PARIS - The Paris metro has launched an instant translation app ahead of next year's Olympic Games to help hapless foreign visitors navigate the French capital's urban transport system.
The meandering metro, featuring more than 300 stations whose names can be hard to find or pronounce even for natives, easily becomes a nightmare for anybody without fluent French.
The Summer Olympics, to be held in the French capital between July 26 and August 11, will bring millions of visitors without knowledge of French or even English to the capital, most of whom will be using public transport to shuttle between sports venues.
In comes Tradivia, an instant translation app able to handle 16 languages, with which metro operator RATP has equipped 6,000 of its staff across the network's stations.
The app translates spoken queries, including in English, German, Mandarin, Hindi and Arabic, into French for the benefit of RATP's agents whose responses then get translated back to the language of the visitor.
"We had a real issue here, because our agents can't be expected to answer queries in all languages," said Valerie Gaidot, customer experience head at RATP.
The app has been specifically tailored to the Paris metro experience, and knows its way around station names, itineraries and the various ticket and travel pass types that can leave tourists bewildered.

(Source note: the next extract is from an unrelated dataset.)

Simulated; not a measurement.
{"material": "BiAlO₃/Na₀.₅Ag₀.₅SbO₃ on Na₀.₅Ag₀.₅SbO₃(001)", "family": "junctions of perovskite oxides", "design": {"substrate": "Na0.5Ag0.5SbO3", "face": "001", "first": "BiAlO3", "second": "Na0.5Ag0.5SbO3"}, "junction": "BiAlO₃/Na₀.₅Ag₀.₅SbO₃ on Na₀.₅Ag₀.₅SbO₃(001)", "structure": "perovskite", "substrate": "Na₀.₅Ag₀.₅SbO₃", "face": "(001)", "method": {"program": "dft", "version": "0.2.0 for most permittivities and relaxations of superlattices", "settings": "PAW at 520 eV. Each layer is relaxed in r²SCAN as a strained bulk crystal. Its band edges are those of a dielectric-dependent hybrid, which is PBE0 with its share of exact exchange set once to the inverse of the layer's electronic permittivity in r²SCAN. r²SCAN adds the shifts from a finer k-mesh and from spin–orbit coupling. The potentials at the atoms of an r²SCAN superlattice line up the two layers, whose middles are held while the interfaces relax, and the barriers are the mean of its two interfaces'."}, "check_against_measurements": {"summary": "The barrier for holes was compared with five measured junctions (Schafranek et al., 2011; Treske et al., 2015; Baniecki et al., 2017; Kim et al., 2019; Hoffmann et al., 2026), which are too few for a verdict. Two of the five are photoemission values that their authors think 0.3 and 0.4 eV too small, and two more junctions were left out since laboratories disagree. Its mean error was 0.58 eV in a value, more than the measured values' mean size of 0.34 eV, and 0.43 eV in a change between two junctions, which beats predicting no change (0.73 eV) only through one of the five. Two barriers calculated as 1.1 eV were measured as 0.16 and 0.30 eV, and one calculated as −0.54 eV as 0.15 eV. HSE06, which hadn't been chosen beforehand, did better on the same five, with 0.37 eV in a value and 0.16 eV in a change. The barrier for electrons did worse than predicting no change, with a mean error of 1.2 eV on six junctions, whose values were derived from valence offsets and gaps, or from tunnelling fits that their authors call underestimates (Kim et al., 2017 and 2019; Cho et al., 2021). Alloys and the gaps are unchecked.", "properties": {"barrier for holes": {"bar": "missed, with too few cases, an error in a change of 0.43 eV, against a bar of 0.35 and 0.73 for predicting no change, and an error in a value of 0.58 eV, against a bar of 0.17", "least_change_taken_as_resolved": "0.75 eV"}}, "failed": {"barrier for electrons": "an error in a change of 0.83 eV, against a bar of 0.13 and 0.27 for predicting no change"}}, "warnings": "An alloy is one small ordered cell, the interfaces are undoped, and the atoms don't vibrate. Whether a layer could be grown, or would relax its strain, separate or take another structure, is untested. Each bulk layer keeps a centre of inversion, so a ferroelectric is calculated unpolarised. The superlattice's free planes can polarise. In five junctions with a titanate, barring their moves in the plane changed the r²SCAN line-up by up to 0.05 eV. Relaxed in the DFT code's r²SCAN, eleven alloys' lattice constants lay from 0.1% below to 0.8% above the interpolated ones, so an alloy's strains can be out by that much. Two B cations in equal amounts are in rock-salt order, whose gap may be far from a random alloy's. The layers share an AO plane at one interface and a BO₂ plane at the other, and the barriers are the mean of the two. Those planes leave no charge even where the cations' valences differ, so any electron gas is left out.", "definitions": "The barrier for electrons is the second layer's conduction edge less the first's, and that for holes is the first's valence edge less the second's. Of the four methods, the last is the result, and the only one that the check against measurements speaks of. The substrate only sets the lattice in the plane. Strain is positive under tension, against a lattice that in an alloy is interpolated linearly between calculated ones.", "barriers_from_the_first_layer_into_the_second_eV": {"r²SCAN": {"electrons": -1.607, "holes": -0.444}, "HSE06": {"electrons": -1.632, "holes": -0.139}, "dielectric-dependent hybrid": {"electrons": -1.57, "holes": -0.033}, "that hybrid with spin–orbit coupling": {"electrons": -1.098, "holes": -0.137}}, "calculated_alignment": "straddling (type I)", "layers": [{"material": "BiAlO₃", "is_an_ordered_model_of_an_alloy": false, "strains_along_the_cell_vectors_in_the_plane_percent": [2.32, 2.32], "principal_strains_in_the_plane_percent": [2.32, 2.32], "strain_along_the_growth_percent": -1.29, "mean_bonds_A": {"Al–O": 1.934}, "mean_B_O_B_angles_degrees": {"in the plane": 164.3, "across the plane": 159.8}, "electronic_permittivity_r2scan": 5.72, "share_of_exact_exchange": 0.175, "orbitals_of_the_edges_r2scan": {"valence": {"O 2s": 0.005, "O 2p": 0.837, "Al 3p": 0.007, "Bi 6s": 0.126, "Bi 6p": 0.024}, "conduction": {"O 2s": 0.123, "O 2p": 0.08, "Al 3s": 0.012, "Bi 6p": 0.784}}, "gap_eV": {"r²SCAN": 2.502, "HSE06": 3.142, "dielectric-dependent hybrid": 3.289, "that hybrid with spin–orbit coupling": 2.872}, "structure_before_relaxing_A": {"symbols": ["O", "O", "O", "O", "O", "O", "O", "O", "O", "O", "O", "O", "Al", "Al", "Al", "Al", "Bi", "Bi", "Bi", "Bi"], "cell": [[5.474, 0.0, 0.0], [0.0, 5.474, 0.0], [0.0, 0.0, 7.461709]], "positions": [[1.23165, 1.50535, -0.186568], [3.96865, 1.23165, 0.186568], [1.50535, 4.24235, -0.186568], [4.24235, 3.96865, 0.186568], [0.273662, 0.0, 1.865427], [2.463338, 2.737, 1.865427], [1.23165, 1.50535, 3.917423], [3.96865, 1.23165, 3.544286], [1.50535, 4.24235, 3.917423], [4.24235, 3.96865, 3.544286], [-0.273662, 0.0, 5.596282], [3.010662, 2.737, 5.596282], [0.0, 0.0, 0.0], [2.737, 2.737, 0.0], [0.0, 0.0, 3.730855], [2.737, 2.737, 3.730855], [2.737, 0.0, 1.865427], [0.0, 2.737, 1.865427], [2.737, 0.0, 5.596282], [0.0, 2.737, 5.596282]]}, "structure_after_relaxing_A": {"symbols": ["O", "O", "O", "O", "O", "O", "O", "O", "O", "O", "O", "O", "Al", "Al", "Al", "Al", "Bi", "Bi", "Bi", "Bi"], "cell": [[5.474, 0.0, 0.0], [0.0, 5.474, 0.0], [0.0, 0.0, 7.46713]], "positions": [[1.408315, 1.330054, 7.206513], [4.145315, 1.406946, 0.260617], [1.328685, 4.067054, 7.206513], [4.065685, 4.143946, 0.260617], [0.305095, 0.133444, 1.866783], [2.431905, 2.870444, 1.866783], [1.408315, 1.330054, 3.994182], [4.145315, 1.406946, 3.472948], [1.328685, 4.067054, 3.994182], [4.065685, 4.143946, 3.472948], [5.168905, -0.133444, 5.600348], [3.042095, 2.603556, 5.600348], [0.0, -0.0, -0.0], [2.737, 2.737, -0.0], [0.0, -0.0, 3.733565], [2.737, 2.737, 3.733565], [2.829111, -0.300399, 1.866783], [-0.092111, 2.436601, 1.866783], [2.644889, 0.300399, 5.600348], [0.092111, 3.037399, 5.600348]]}}, {"material": "Na₀.₅Ag₀.₅SbO₃", "is_an_ordered_model_of_an_alloy": true, "strains_along_the_cell_vectors_in_the_plane_percent": [0.0, 0.0], "principal_strains_in_the_plane_percent": [0.0, 0.0], "strain_along_the_growth_percent": 0.16, "mean_bonds_A": {"Sb–O": 1.989}, "mean_B_O_B_angles_degrees": {"in the plane": 153.7, "across the plane": 153.4}, "electronic_permittivity_r2scan": 4.91, "share_of_exact_exchange": 0.204, "orbitals_of_the_edges_r2scan": {"valence": {"O 2s": 0.006, "O 2p": 0.382, "Ag 4d": 0.608}, "conduction": {"O 2s": 0.188, "O 2p": 0.403, "Sb 5s": 0.291, "Na 3s": 0.045, "Ag 5s": 0.051, "Ag 4d": 0.02}}, "gap_eV": {"r²SCAN": 0.451, "HSE06": 1.371, "dielectric-dependent hybrid": 1.686, "that hybrid with spin–orbit coupling": 1.638}, "structure_before_relaxing_A": {"symbols": ["O", "O", "O", "O", "O", "O", "O", "O", "O", "O", "O", "O", "Sb", "Sb", "Sb", "Sb", "Na", "Ag", "Na", "Ag"], "cell": [[5.474, 0.0, 0.0], [0.0, 5.474, 0.0], [0.0, 0.0, 7.741]], "positions": [[1.23165, 1.50535, -0.193535], [3.96865, 1.23165, 0.193535], [1.50535, 4.24235, -0.193535], [4.24235, 3.96865, 0.193535], [0.273686, 0.0, 1.93525], [2.463314, 2.737, 1.93525], [1.23165, 1.50535, 4.064035], [3.96865, 1.23165, 3.676965], [1.50535, 4.24235, 4.064035], [4.24235, 3.96865, 3.676965], [-0.273686, 0.0, 5.80575], [3.010686, 2.737, 5.80575], [0.0, 0.0, 0.0], [2.737, 2.737, 0.0], [0.0, 0.0, 3.8705], [2.737, 2.737, 3.8705], [2.737, 0.0, 1.93525], [0.0, 2.737, 1.93525], [2.737, 0.0, 5.80575], [0.0, 2.737, 5.80575]]}, "structure_after_relaxing_A": {"symbols": ["O", "O", "O", "O", "O", "O", "O", "O", "O", "O", "O", "O", "Sb", "Sb", "Sb", "Sb", "Na", "Ag", "Na", "Ag"], "cell": [[5.474, 0.0, 0.0], [0.0, 5.474, 0.0], [0.0, 0.0, 7.753705]], "positions": [[1.185465, 1.547628, 7.369781], [3.854734, 1.126295, 0.271292], [1.619266, 4.347705, 7.482414], [4.288535, 3.926372, 0.383924], [0.451453, 0.141553, 1.938426], [2.295692, 2.773891, 1.938426], [1.185465, 1.547628, 4.260777], [3.854734, 1.126295, 3.605561], [1.619266, 4.347705, 4.148144],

This, RATP said, is a decisive advantage over general translation help like Google Translate that sometimes fails to make sense of the metro's idiosyncrasies.
After experimenting on three urban lines first, the operator rolled out the service across the network over the summer.
In addition, four languages -- English, German, Italian and Spanish -- are currently available for special platform announcements, with Mandarin and Arabic to be added before the Olympics.
Some 15 million people are expected in Paris and surrounding regions for the Summer Olympic and Paralympic Games.